The setting for Guilt is based on Slavic folklore – an area that has attracted increased attention since the phenomenal success of the Witcher series. The mood is darker even than CDProjekt’s series as the world is in turmoil. The first level is set in a dark and twisted forest whilst the second is in a nightmarish library filled with magic users and possessed tomes. The story is rudimentary at present as the focus appears to be on developing the game mechanics. It will be interesting to see how the narrative shapes up given the procedurally generated environments. Starting a game sees you generate a world that you can share with other players and in which your choices and actions are promised to have lasting effects. This is an ambitious idea but obviously one that will depend on enough players getting involved to come to fruition.
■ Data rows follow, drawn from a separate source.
Relaxed point defects in AgNa3Y4Se2S6 (R-3m)

Each is one defect in a periodic cell, named by the atoms that it adds and removes. Nearby atoms may have rearranged, and its site needn't be the most stable one. Unless it was free, the lattice is the bulk crystal's, which may come from another functional.

One S vacancy (Ag4Na12S23Se8Y16, charge +2), relaxed in r2SCAN:
63
Lattice="-8.028 -4.635 6.614 0 9.27 6.614 -8.028 4.635 -6.614" pbc="T T T"
S -9.993 3.528 -4.78
S -7.962 7.048 -4.699
Y -8.037 2.307 -3.283
Y -12.032 2.356 -3.266
Y -10.019 5.843 -3.257
Se -7.929 4.703 -1.704
Na -4.013 0.035 0.031
Na -6.071 3.394 0.017
Na -9.99 3.485 -0.032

Guilt: The Deathless Combat

Graphically, Guilt is solid enough. It lies midway between an ARPG such as Diablo and a basic Souls-like with solid and meaty combat. The colour scheme is muted and the atmosphere is dark and depressing. The occasional NPCs that you come across are all in various stages of insanity and offer you a range of alternative boons and gifts. The procedural generation means that different NPCs may be accessible in different runs, emphasising the roguelike nature. That said, there aren’t that many available at present, and most of their offerings have limited usefulness.

Navigating the world of Guilt involves traversing a hex-based map wherein each tile represents a possible encounter. These can be NPC conversations, shops, arena-style battles, or more developed levels. These levels are still relatively short and the procedural generation means that they often lack a real sense of character. This rings true for the game in general as the randomised approach works against Guilt’s attempt to establish a mood. Some encounters are far too easy whereas others will kill you before you’ve even managed to build up your character.

Guilt: The Deathless NPCs

Aside from the world sharing aspect, which is very much at an early stage, the main original mechanic here is the titular Guilt that you build up through your actions. Looting bodies, dying and resurrecting, or taking certain actions can build up your Guilt meter. Once this is too high then death becomes permanent, but the risk and reward system involved comes about through the ability to pick up powerful items from Guilt-building actions. It’s an intriguing idea that should work to give sense of consequence to your actions, but at the moment it’s generally just a better idea to pick everything up as resurrecting mostly sees you dying pretty quickly again (you respawn with a small fraction of your health).

I’ll admit that I gave up on Guilt after a relatively short period of time, as there is still not enough content to justify extended play. What there is at present is gated behind a punishing difficulty level that is compounded by clunky combat that needs refinement. There is scope for this to become a game that lives up to its promise but I’d recommend waiting until the after or deeper into it Early Access period before taking the plunge.